The news this week has been filled with gun violence and now a brutal police beating and murder in addition to the continuing horrors of war impacting the citizenry of Ukraine. By the time most of you read this Sunday morning your senses will be stunned and perhaps numbed by it all. And saddened. As much as I would prefer to ignore the extent of what seems to be an epidemic of violence, and the media coverage that exasperates it all, it is a cultural reality that defines so much of our daily lives right now, and I need to try to deal with the sorrow of it all.

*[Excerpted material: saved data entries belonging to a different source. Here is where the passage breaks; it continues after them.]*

Te -15.678 -1.223 -8.771
Te -17.953 2.596 -8.772
Te -8.904 2.586 -8.768
Bi -13.437 5.189 -7.325
Te -11.183 -3.891 -5.87
Te -13.456 -0.068 -5.881
Te -9.023 0.001 -5.872
Te -6.751 3.869 -5.849
Te -4.521 -0.002 -5.661
Te -15.716 3.853 -5.695
Te -11.203 3.872 -5.651
Bi -13.352 -2.6 -4.167
Bi -9.021 -2.516 -4.171
Bi -15.658 1.141 -4.162
Bi -11.26 1.188 -4.159
Bi -6.885 1.355 -4.136
Bi -8.855 5.264 -4.131
Bi -13.464 5.173 -3.791
Te -11.193 -1.302 -2.156
Te -17.905 2.59 -2.19
Te -8.999 2.568 -2.176
Te -4.46 2.571 -2.196
Te -6.782 -1.244 -2.114
Te -13.477 2.543 -2.113
Te -11.167 6.48 -2.115
Sr -6.714 3.859 -0.192
Sr -13.448 0 -0.123
Sr -8.977 0.025 -0.054
Sr -4.479 0.025 -0.132
Sr -20.132 3.861 -0.112
Sr -15.734 3.901 -0.137
Sr -11.211 3.866 -0.12

One interstitial Bi atom (Bi15Sr7Te28, charge +2, atomic moments summing to 0.7 μB), relaxed in r2SCAN+rVV10:
50
Lattice="-11.2052 -3.8816 0 -8.9642 7.7632 0 -2.241 -1.2939 -14.3927" pbc="T T T"
Te -11.224 -3.878 -12.476
Te -17.938 0.006 -12.505
Te -13.462 0.024 -12.489
Te -8.933 -0.01 -12.488
Te -4.463 0.023 -12.511
Te -15.713 3.877 -12.498
Te -11.178 3.857 -12.504
Bi -13.428 5.183 -10.72
Bi -9.058 -2.668 -10.514
Bi -13.456 -2.432 -10.491
Bi -11.072 1.229 -10.514
Bi -15.749 1.283 -10.477
Bi -6.692 1.383 -10.499
Bi -8.887 5.116 -10.482
Te -13.4 2.498 -8.967
Te -6.793 -1.235 -8.947
Te -11.135 6.538 -8.945
Te -15.681 -1.257 -8.783
Te -11.185 -1.28 -8.802
Te -17.926 2.591 -8.778
Te -8.918 2.596 -8.787
Bi -13.446 5.179 -7.323
Te -11.212 -3.878 -5.865
Te -13.454 -0.037 -5.863
Te -9.013 -0.002 -5.851
Te -6.75 3.868 -5.842
Te -4.53 0.093 -5.681
Te -15.76 3.817 -5.699
Te -11.139 3.823 -5.703
Bi -13.389 -2.576 -4.166
Bi -9.04 -2.527 -4.164
Bi -15.681 1.141 -4.154
Bi -11.242 1.206 -4.145
Bi -6.859 1.362 -4.127
Bi -8.877 5.259 -4.132
Bi -13.466 5.171 -3.927
Te -17.912 2.586 -2.169
Te -9.002 2.602 -2.152
Te -4.469 2.566 -2.154
Te -11.199 -1.299 -2.141
Te -6.752 -1.268 -2.14
Te -13.47 2.568 -2.134
Te -11.185 6.477 -2.141
Sr -6.726 3.862 -0.161
Sr -13.448 0.001 -0.126
Sr -8.964 0.02 -0.091
Sr -4.472 0.001 -0.128
Sr -20.146 3.861 -0.117
Sr -15.713 3.904 -0.134
Sr -11.221 3.885 -0.12

Te in place of one Sr atom (Bi14Sr6Te29, charge -2), relaxed in r2SCAN+rVV10:
49
Lattice="-11.2052 -3.8816 0 -8.9642 7.7632 0 -2.241 -1.2939 -14.3927" pbc="T T T"
Sr -15.606 -1.324 -14.372
Sr -6.497 -1.31 -14.363
Sr -13.379 2.703 -14.377
Sr -9.004 2.675 -14.386
Te -17.904 0.004 -12.371
Te -13.376 0.048 -12.374
Te -8.898 0.023 -12.382
Te -15.697 3.856 -12.369
Te -11.227 -3.887 -12.316
Te -4.535 0.151 -12.122
Te -11.106 3.766 -12.091
Bi -9.049 -2.601 -10.417
Bi -13.373 -2.542 -10.312
Bi -15.648 1.309 -10.333
Bi -6.623 1.306 -10.267
Bi -8.944 5.142 -10.256
Bi -13.449 5.216 -10.302
Bi -11.091 1.361 -10.219
Te -6.695 -1.266 -8.662
Te -17.84 2.622 -8.669
Te -13.424 2.623 -8.656
Te -11.181 6.523 -8.657
Te -11.113 -1.353 -8.6
Te -15.599 -1.23 -8.624
Te -8.975 2.667 -8.513
Te -11.187 -3.869 -5.796
Te -4.54 -0.016 -5.773
Te -13.4 0.068 -5.802
Te -15.805 3.791 -5.821
Te -6.663 3.82 -5.754
Te -11.253 3.882 -5.777
Te -8.949 -0.002 -5.717
Bi -13.442 -2.509 -4.198
Bi -13.592 5.061 -4.239
Bi -8.969 5.168 -4.176
Bi -6.714 1.286 -4.053
Bi -8.987 -2.591 -4.046
Bi -11.205 1.217 -4.022
Bi -15.73 1.31 -4.001
Te -11.313 6.442 -2.507
Te -17.893 2.573 -2.159
Te -11.199 -1.282 -2.134
Te -6.675 -1.288 -2.011
Te -13.427 2.61 -2.017
Te -8.955 2.619 -2.028
Te -4.448 2.591 -2.008
Te -9.967 6.984 -0.152
Sr -8.949 -0.031 -0.001
Sr -15.752 3.882 -0.004

Sr in place of one Te atom (Bi14Sr8Te27, charge +2), loosely relaxed in r2SCAN+rVV10:
49
Lattice="-11.2052 -3.8816 0 -8.9642 7.7632 0 -2.241 -1.2939 -14.3927" pbc="T T T"
Sr -11.19 -1.29 -14.38
Te -11.18 -3.883 -12.408
Te -4.489 0.03 -12.394
Te -15.683 3.867 -12.363
Te -11.201 3.864 -12.408
Te -17.927 0.011 -12.347
Te -13.484 -0.019 -12.334
Te -8.95 0.006 -12.349
Bi -13.392 -2.532 -10.471
Bi -13.428 5.179 -10.502
Bi -9.013 5.241 -10.406
Bi -8.967 -2.565 -10.328
Bi -15.711 1.316 -10.301
Bi -11.169 1.34 -10.315
Bi -6.695 1.3 -10.331
Te -15.611 -1.306 -8.702
Te -11.21 -1.292 -8.703
Te -6.641 -1.297 -8.717
Te -17.993 2.593 -8.697
Te -13.411 2.674 -8.716
Te -8.951 2.671 -8.703
Sr -11.25 6.428 -7.62
Te -11.224 -3.892 -5.678
Te -13.479 -0.052 -5.745
Te -8.976 -0.034 -5.75
Te -4.528 -0.014 -5.676
Te -11.219 3.826 -5.671
Te -15.679 3.86 -5.747
Te -6.764 3.882 -5.744
Bi -15.696 1.284 -4.085
Bi -13.494 -2.589 -4.024
Bi -8.822 -2.556 -4.027
Bi -11.234 1.106 -4.039
Bi -6.859 1.396 -4.026
Bi -13.447 5.128 -4.026
Bi -8.954 5.187 -4.019
Te -11.191 -1.285 -2.058
Te -6.741 -1.305 -2.061
Te -17.933 2.577 -2.06
Te -13.435 2.565 -2.067
Te -8.968 2.565 -2.062
Te -4.504 2.578 -2.062
Te -11.219 6.458 -2.03
Sr -13.463 0.004 -0.04
Sr -4.492 0.004 -0.002
Sr -15.686 3.854 -0.042
Sr -11.214 3.875 -0.019
Sr -6.709 3.869 -0.008
Sr -8.962 7.757 -0.02

Sr in place of one Te atom (Bi14Sr8Te27, charge +4), relaxed in r2SCAN+rVV10:
49
Lattice="-11.2052 -3.8816 0 -8.9642 7.7632 0 -2.241 -1.2939 -14.3927" pbc="T T T"
Sr -11.171 -1.306 -14.39
Te -17.833 -0.003 -12.356
Te -15.758 3.813 -12.362
Te -11.188 -3.876 -12.344
Te -8.96 0.015 -12.304
Te -4.489 0.034 -12.344
Te -13.47 0.065 -12.344
Te -11.203 3.872 -12.345
Bi -13.747 5.038 -10.618
Bi -8.627 4.998 -10.558
Bi -13.431 -2.203 -10.526
Bi -9.085 -2.546 -10.314
Bi -6.67 1.192 -10.315
Bi -11.116 1.41 -10.293
Bi -15.671 1.323 -10.157
Te -6.688 -1.331 -8.688
Te -11.238 -1.232 -8.66
Te -13.406 2.698 -8.663
Te -8.895 2.66 -8.657
Te -15.633 -1.292 -8.635
Te -17.957 2.597 -8.642
Sr -11.255 6.394 -7.563
Te -15.662 3.86 -5.751
Te -11.239 -3.903 -5.706
Te -13.482 -0.038 -5.749
Te -8.976 -0.036 -5.749
Te -4.52 -0.025 -5.694
Te -11.222 3.814 -5.673
Te -6.769 3.891 -5.743
Bi -15.698 1.284 -4.091
Bi -13.504 -2.576 -4.041
Bi -8.8 -2.566 -4.047
Bi -11.235 1.085 -4.033
Bi -6.871 1.41 -4.037
Bi -13.447 5.13 -4.022
Bi -8.963 5.188 -4.032
Te -11.161 -1.316 -2.078
Te -6.736 -1.292 -2.085
Te -17.961 2.566 -2.072
Te -13.439 2.563 -2.056
Te -8.971 2.551 -2.066
Te -4.509 2.585 -2.068
Te -11.221 6.497 -2.04
Sr -13.415 -0.04 -0.115
Sr -15.749 3.86 -0.119
Sr -11.205 3.93 -0.09
Sr -4.497 0.031 -0.01
Sr -6.732 3.862 -0.026
Sr -8.962 7.753 -0.011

This evening I just want to  acknowledge how impactful all this violence is on my heart, mind and soul and perhaps on yours. Relative to much of the rest of the world I live a remarkably secure and protected life. I could just pull down a curtain of isolation and pretend the world’s violence is occurring elsewhere. And I am often tempted to do so, especially when I am so unable to process and work through the sorrow I can only begin to feel for the families of those killed and wounded as a result of all the violence. For many of us our inability to understand what is happening will most likely make us depressed. But for others an understandable response will be anger and a call to action. And maybe that’s the best most of us can do at this time.

What my commitment to nonviolence wants to do, of course, is somehow to rise above it all. I want to explain to myself that violence is not inevitable. Conflict, yes. But I know our species is capable of resolving conflicts without resorting to violence. I even know how that happens because I have participated in avoiding potentially violent situations myself. And various forms of nonviolent interruption has happened repeatedly over millennia in spite of all the historical records of wars and oppression, and it is happening right now at some level in our personal lives and in mediation centers and courtrooms across the world. Of course mediating and preventing violence is not guaranteed or timely as we are witnessing now in the war in Ukraine. But ultimately peacemaking prevails, and if done well through a truth and reconciliation process that reestablishes some level of trust between combatants, we can move beyond violence to a more peaceful world.

I know from my nonviolence practice that it is not enough to resist injustice; we must replace its causes with something better. A common response to violence and injustice is to respond in kind. Yes, I want those who act violently and unjustly to be held accountable. I want gunmen and sadistic police officers to be removed from society if and until they can act responsibly. And I also want to believe at some level each of them is better than their most horrible selves. And I want our societal and governmental structures to act to prevent such atrocities in the future and to take bold and courageous means that would provide greater levels of assurances that we as a society are going to be as safe as possible such as outlawing the public sale of military arms. 

But all those ambitious longings presume our society is willing and able to reckon with the deep underlying culture of violence that largely defines us. We are a militaristic society that gives highest budgetary priority to our preparation and willingness to go to war, including the use of atomic warfare. We are a society deeply imbedded in the football culture that cheers on physical violence even though we know how harmful it is to the players and perhaps even more harmful to our national psyche. I have thought for years of the Super Bowl as a kind of national high holy day of celebration and homage to the game and the violence it represents. 

While we are bound in a culture of violence, we are also a nation of great care and kindness. As a people we are capable of great sympathy and sorrow in the aftermath of tragedy. We are all so pleased when we personally give or receive empathy and cooperative support rather than create division and rancor. We know this is the high ground we must seek. We will continue to work collectively to create the “beloved community” we seek, but ultimately it must begin with the caring and kindness of each of us individually. So be it.